Valid or reliable – take your pick
Last week we had an interesting conversation. It started as a discussion about projects, particularly how you make sure you projects are going in the right direction. Ideally, you should choose how you’re going to be measuring yourself before, during, and after the project. If you wait to the end to say “how do we determine if we were successful?” we most certainly design the criteria in a way that helps us look successful. For this reason, and others, we should determine that success criteria in advance.
However, what makes for good criteria in messy problem statements? I’m talking about things such as a behavioral shift or knowledge and skill building. These are not easy things to measure and evaluate.

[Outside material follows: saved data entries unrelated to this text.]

Computed values

At the HSE06@PBE level, HgP<sub>4</sub>(010) in No. 14 (thickness t = 13.0 Å) shows an electron affinity χ of 4.15 eV. According to DFT (r2SCAN), SiGe(10-10) in No. 166 (5.7 Å film with H-terminated surfaces) has an electron affinity χ of 3.27 eV.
{"formula": "Mn11Cu7O24", "sg": "P1, no. 1", "xc": "r2SCAN+U", "rigidity modulus [GPa]": 55, "modulus of elasticity [GPa]": 149}
{"formula": "In6TmCa", "sg": "P4/mmm, no. 123", "xc": "r²SCAN", "rigidity modulus [GPa]": 26, "modulus of elasticity [GPa]": 66}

DFT results

We ran PET-OMAD-S (machine-learned potential) on Ca3MoO6 (space group C2/m) and found that its isotropic shear modulus μ (Hill approximation) is 50.93 GPa, its Young's modulus (Voigt–Reuss–Hill average) is 134.1 GPa, its polycrystalline Poisson's ratio ν (Hill average) is 0.317, its speed of sound (longitudinal, polycrystalline) is 6.859 km/s, its vt (polycrystal) is 3.554 km/s and its Debye temperature from elastic wave velocities is 505.6 K.

We ran PET-OMAD-S (machine-learned potential) on MgCd2Hg2Se5 (space group I-4m2) (+1.6% biaxial strain in the (001) plane) and found that its atomic volume is 28.2 Å³/atom.

We ran MS-PBEl on hexagonal In3CuAl3Ge2 (space group #189) and found that its density of states N(E) averaged over approximately EF ± 0.2 eV is 0.425 states/eV per atom.

We ran r2SCAN on trigonal La2Y3LuO9 (space group #156) (-3.6% uniaxial deformation along [0001]) and found that its mean transverse normal strain is 0.980 %.

We ran r2SCAN on tetragonal Nb4N5 (space group #87) and found that its cell length a is 6.878 Å, its c is 4.281 Å, its density is 7.243 g cm⁻³ and its average nearest-neighbor distance is 2.111 Å. Experimentally, Nb4N5 (I4/m) has a = 6.873, c = 4.298 Å (diffraction).

When orthorhombic Cu4Ge2Se3S3 (space group #25) (Pmm2 chemical order, 56% hetero-pairs) is calculated with HSE06 (remark: doubtful), the calculated band gap is 0.26 eV.

When tetragonal Pb2ZnOsO6 (space group #87) is calculated with PBEsol, the total magnetic moment per atom is 0.15 μ_B/atom.

When V2WAl (space group P42/mmc) is calculated with r2SCAN, the density is 9.052 g cm⁻³, the average nearest-neighbor distance is 2.441 Å, the cell length a is 4.765 Å, the c is 5.054 Å and the ⟨d⟩ from the W site to its 14 NNs is 2.804 Å.

We ran PET-OMat-S (machine-learned potential) on tetragonal Ru4CuPt3Al8 (space group #139) and found that its lowest optical phonon frequency at Γ (imaginary shown as negative) is 86.49 cm-1.

We ran PBEsol on monoclinic ZnVPO6 (space group #8) and found that its lowest optical phonon frequency at Γ (imaginary shown as negative) is -236.8 cm-1, its ⟨ε∞⟩ is 3.993 and its orientationally averaged refractive index in the long-wavelength limit is 1.998.

When cubic strontium lithium hydride (LiSrH3) (space group #221) (at the lattice parameters of LiBaH3) is calculated with PBEsol, the lowest optical phonon frequency at Γ (imaginary shown as negative) is 194.1 cm-1, the ⟨ε∞⟩ is 4.777, the orientationally averaged refractive index in the long-wavelength limit is 2.186 and the birefringence n∥ − n⊥ relative to the optic axis is 0.000.

When monoclinic La3Pt3InGaSn (space group #6) ((100) plane strained biaxially by -4.5%, remaining dimensions unchanged) is calculated with r2SCAN+SOC, the density of states N(E) averaged over approximately EF ± 0.2 eV is 0.505 states/eV per atom.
{"compound": "Ta3B2", "space_group": "P4/mbm", "system": "Ca substituting for Ta (12-fold site), 1 in 18", "method": "r2SCAN", "density of states within about 0.4 eV of the Fermi level [states/eV per atom]": 0.332}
Y2MgCu2 in Cmmm was studied in r²SCAN, where its zz component of the Y electric-field-gradient tensor in its principal axis system equals -1.52 ×10²¹ V/m², its Y-site field-gradient asymmetry parameter equals 0.63, its zz component of the Mg electric-field-gradient tensor in its principal axis system equals -1.39 ×10²¹ V/m², its Mg-site field-gradient asymmetry parameter equals 0.48, its Mg quadrupolar coupling magnitude equals 6.69 MHz and its highest NQR transition frequency for Mg equals 1.93 MHz.

Tl2AgUSe4 in P2/m was studied in r2SCAN+rVV10, where its zz component of the Ag electric-field-gradient tensor in its principal axis system equals 1.30 ×10²¹ V/m² and its Ag-site field-gradient asymmetry parameter equals 0.68.

Within r2SCAN+rVV10, orthorhombic ordered Cs0.25K0.5Li0.25I in Cmcm is found to have a zz component of the Cs electric-field-gradient tensor in its principal axis system of -0.99 ×10²¹ V/m², a Cs-site field-gradient asymmetry parameter of 0.33, a Cs quadrupolar coupling magnitude of 0.082 MHz, a highest NQR transition frequency for Cs of 0.017 MHz, a zz component of the K electric-field-gradient tensor in its principal axis system of 0.40 ×10²¹ V/m² and a K-site field-gradient asymmetry parameter of 0.24.

monoclinic C9H5FN2O3 in P21/c was studied in r2SCAN+rVV10, where its zz component of the F electric-field-gradient tensor in its principal axis system equals 27.4 ×10²¹ V/m² and its F-site field-gradient asymmetry parameter equals 0.17.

First-principles data

| Compound | Space group | System | Method | Remark | Lattice thermal conductivity at 300 K (1e21 defects/cm³) [W/(m K)] |
|---|---|---|---|---|---|
| cubic BAs | #216 | substitutional Cr on the B site, charge +1, 2 unpaired electrons, no free-carrier scattering | PBEsol (partly with r2SCAN force constants) + T-matrix and Boltzmann transport | the same calculation in r2SCAN missed its lab check on dopants that give free carriers; leaves out scattering by the defect's spin or reorientation; rough, as it's largely extrapolated to long waves; from a small supercell, whose images affect the defect strongly | 38.9 |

I am often critical of companies doing what is easy, instead of what is right. Let’s explore that further.
There is often a trade-off when determining metrics between designing something that is reliable as a measure versus something that is highly valid. As an example, if you are rolling out some new training for employees, you could test them at the end of the class to see if they absorbed the information. This is a highly reliable test. You can get 100 percent participation, the test is inexpensive and therefore never compromised or cut, the comparison from one class to the other is consistent. It is a very reliable way to accomplish the task.
However, it is not very valid. Who cares if they remember the information IN the class? What I care about is what happens after that, and I care about their ability to apply it. It is much more valid to observe the person in their environment, ideally over multiple time periods, to see how they have integrated not just the information but the skill into their work. That is the most valid way to test the outcome of the class.

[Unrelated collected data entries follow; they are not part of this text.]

Simulation summary

Calculations on TlSc₂PS₂ (P3̄m1) with HSE06 hybrid DFT yield a computed band-gap energy of 0.7 eV.

With golden rule with model ε(q) on k·p from HSE with spin-orbit coupling, exact exchange interpolated by composition, we obtain for GaSb at a strain of +1.5% a log10(direct Auger coefficient Cn) of -28.91 cm⁶/s and a log10 of the direct Auger recombination coefficient for holes of -28.76 cm⁶/s.

Calculations on ZnBeS2 (I-42d) with HSE06 hybrid DFT yield a computed band-gap energy of 4.1 eV.

Calculations on intermetallic Nb₅CuSn₃ (P6₃/mcm) with BEEF-vdW yield a magnetic moment of 0.0 μB per atom.

Calculations on the (001) surface of Ca2Ir2Ge (Immm) with GGA-PBE yield a WF of 2.1 eV.

With r2SCAN meta-GGA, we obtain for the (001) surface of Ir4Ga4Sn (P4mm) a surface formation energy of 0.9 J/m2.

With our DFT code (PBEsol), we obtain for Al2O3: the α-Al2O3(0001) surface with 1 C, 1 F, 1 O and 1 H added, structure 31df5c a relative energy (starting structure = 0) of -0.47 eV.

Calculations on ZnTe–MgTe mixed crystal with 5% MgTe and P impurities at a density of 10^19.55 cm⁻³ (growth conditions: 1000 °C, anion share 0.45) with VASP (PBEsol with hybrid band edges) yield a log₁₀(p/cm⁻³) of 19.53, a log10 of the compensating charge density in cm⁻³ of 18.1 and a supersaturation (μ − μ_sat) of 0.222 eV.

With r2SCAN meta-GGA, we obtain for intermetallic BaPdTl (C2/m) a density of 8.61 g/cc, a ΔE vs. competing phases of 31 meV per atom, an E_coh per atom of 3.29 eV atom⁻¹ and a total DOS at the Fermi energy of 0.62 per eV per atom.

Calculations on Ni₄SiP (P4/mmm) with r2SCAN meta-GGA yield a density of 6.81 g/cc, a ΔE vs. competing phases of 74 meV per atom, an E_coh per atom of 4.90 eV atom⁻¹ and a total DOS at the Fermi energy of 0.76 per eV per atom.

Calculations on GaAl₃(AsO₄)₄ (I4̄) with r²SCAN, harmonic yield a r2SCAN-calculated lowest optical vibrational frequency at Γ (minus sign for imaginary modes) of 38 cm⁻¹, an ω_max(Γ) (r2SCAN, no LO-TO splitting) of 1003 cm⁻¹, an ω_min at cell-doubling q-points (r2SCAN, negative if imaginary) of 34 cm⁻¹, a r²SCAN minimum phonon frequency (negative if imaginary, otherwise set to 0) of 0 cm⁻¹, a maximum phonon frequency (r2SCAN) of 1025 cm⁻¹ and a mean vibrational frequency from the r²SCAN functional of 455 cm⁻¹.

Calculations on the (110) intermetallic CsPt₄Al₄ surface (I4/m) with r2SCAN meta-GGA yield a WF of 2.3 eV.

Calculations on a (001) slab of gallium chloride GaCl (C2/m) with band alignment (HSE06, as a correction to r²SCAN+rVV10) yield a HSE06 limiting injection barrier from Si of -0.41 eV, a HSE06 conduction band offset at the most stable surface relative to Si of 0.54 eV and a VBO relative to Si (HSE06, lowest-energy facet, positive for a VBM below that of Si) of -0.41 eV.

With r²SCAN+rVV10, we obtain for ThS2 (Fm-3m) a magnetic moment of 0.0 μB per atom.

Calculations on the Te vacancy in lanthanum silver telluride LaAgTe₂ (P3m1) with the study of a defect (r²SCAN+rVV10, against HSE06's band edges) yield a defect formation energy for a midgap Fermi level, minimized over the allowed atomic chemical potentials of 2.65 eV.

With a hybrid's calculation of manganese's light (HSE06 ΔSCF on r²SCAN+U's structure, scaled to measurement), we obtain for CdB₂O₄ (P6₃) a Mn²⁺ emission energy of 2.30 eV.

But this is not perfect. This kind of test is not as comparable, because the observations are not consistent, might be done by different people, and is certainly done under different conditions. It is also very expensive to spend that time just observing people’s time, so it is subject to shortcuts and being cut from the process entirely.
This is the tradeoff. This is not easy. To find a measure that is highly reliable but also highly valid is a challenge. Don’t just do what’s easy. Think about what is important to you about your measurement and then design the appropriate solution.